For a printable copy see: Regulation-23-Wales-final-1.pdf (dwi.gov.uk).
Regulation 23 (Fees)
Regulation 23 allows local authorities to charge up to a maximum fee for carrying out specified duties under the Regulations. Schedule 6 of the Regulations sets out the permissible maximum and the conditions that local authorities must adhere to when setting a fee. A local authority may only use this power to recover the actual cost incurred in carrying out a specified activity. The maximum fee is exclusive of Value Added Tax.
A risk assessment for regulation 9 supplies
A risk assessment for regulation 10 and 11 supplies
A sampling visit (per visit)
An investigation for example of a complaint or a breach of
a regulatory standard (per investigation)
Laboratory testing costs (analysing a sample)
For regulation 10 or 11 supplies
Taken for Group A parameters
Taken for Group B parameters
When carrying out an investigation, if further samples are taken as part of the investigation, then the cost must be included and recovered up to the specified maximum for an investigation. An additional charge for a sampling visit should not be made.
A local authority can charge for a sample visit if the purpose is to verify the effectiveness of improvements, for example following the completion of actions specified in a notice or action plan.
A local authority should not charge for a sample that is taken and analysed solely to confirm or clarify the results of a previous sample.
Where a local authority monitors a regulation 10 supply, where it suspects that the supply presents a potential risk to human health, it should not charge the owner or occupier for the cost of doing so, only if the owner or occupier requested the local authority to carry out the monitoring from the supply.
Where other parameters are identified in the risk assessment as a risk to human health which are not specified by the regulations, the charges may be included within the £600 maximum allowed for risk assessment charges.

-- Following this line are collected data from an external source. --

Computed values

With GGA-PBEsol, we obtain for the (11-20) facet of hexagonal Ni2ScSb (P63/mmc) (10.5 Å thick film) a work function of 4.30 eV.

With HISS, we obtain for the (001) facet of tetragonal Co4HfGe6 (I-42m) (12.8 Å thick film) a work function of 5.27 eV.

Calculations on neutral antisite gallium on the tellurium sublattice in a sheet of GaHgTeI (supercell size: 36 atoms) with r²SCAN+D4 (remark: doubtful) yield a work function of 5.01 eV.

Calculations on the (100) facet of α-AuTi (5.0 Å thick film) with MS-B86bl yield a work function of 3.71 eV.

Calculations on a slab cut parallel to the (001) plane of Ni5Pt6Mo (t_film ≈ 11 Å, surface ∥ parent {110}_tet, Fe replacing the outermost Ni) with optPBE-vdW yield a work function of 5.22 eV.

With r²SCAN+rVV10, we obtain for the (101) facet of tetragonal Fe3Ta2La (P4/mmm) (11.6 Å thick film) a work function of 3.67 eV.

Calculations on the (101) facet of tetragonal In4AgAu (P4/mmm) (15.1 Å thick film) with r²SCAN+SOC yield a work function of 4.12 eV.

Calculations on the (110) facet of cubic BiAgMg (F-43m) (7.0 Å thick film) with LDA yield a work function of 4.34 eV.

Calculations on the (001) facet of tetragonal Mo5W2 (I4/mmm) (11.0 Å thick film) with HSE06 yield a work function of 3.63 eV.

Calculations on the (11-20) facet of hexagonal AgCo3 (P-6m2) (7.7 Å thick film) with HSE06 (remark: doubtful) yield a work function of 4.14 eV.

Calculations on the (11-20) facet of trigonal AgIr2Mg6 (P-3m1) (9.1 Å thick film) with LDA yield a work function of 3.58 eV.

With LDA, we obtain for a slab cut parallel to the (010) plane of Cu5Sb (roughly 8 Å in thickness, outermost Sb sites occupied by Bi) a work function of 4.50 eV.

Local authorities can limit the cost of risk assessment by making use of information from other stakeholders, for example National Resources Wales, the local water company, British Geological Survey, Drinking Water Inspectorate. Costs can also be limited by sending out a letter to the relevant persons in advance requesting information about the supply.
Charges will vary between local authorities due to several factors (for example numbers of supplies, locations). Local authorities should have a transparent charging regime which is easily accessible and in a user-friendly format for example on their website.
Where monitoring is undertaken at a single property to represent several properties on a single supply, the responsibility for payment should be agreed by the relevant persons. Relevant persons are advised to document any agreements regarding payment of any ongoing charging costs, for example regulatory monitoring and risk assessment, maintenance, improvements servicing costs.
Payment of fees is chargeable to the appropriate relevant person(s), as determined by the local authority. Where there is more than one relevant person, the legislation does not specify how costs are apportioned (see information note on regulation 2 and regulation 3).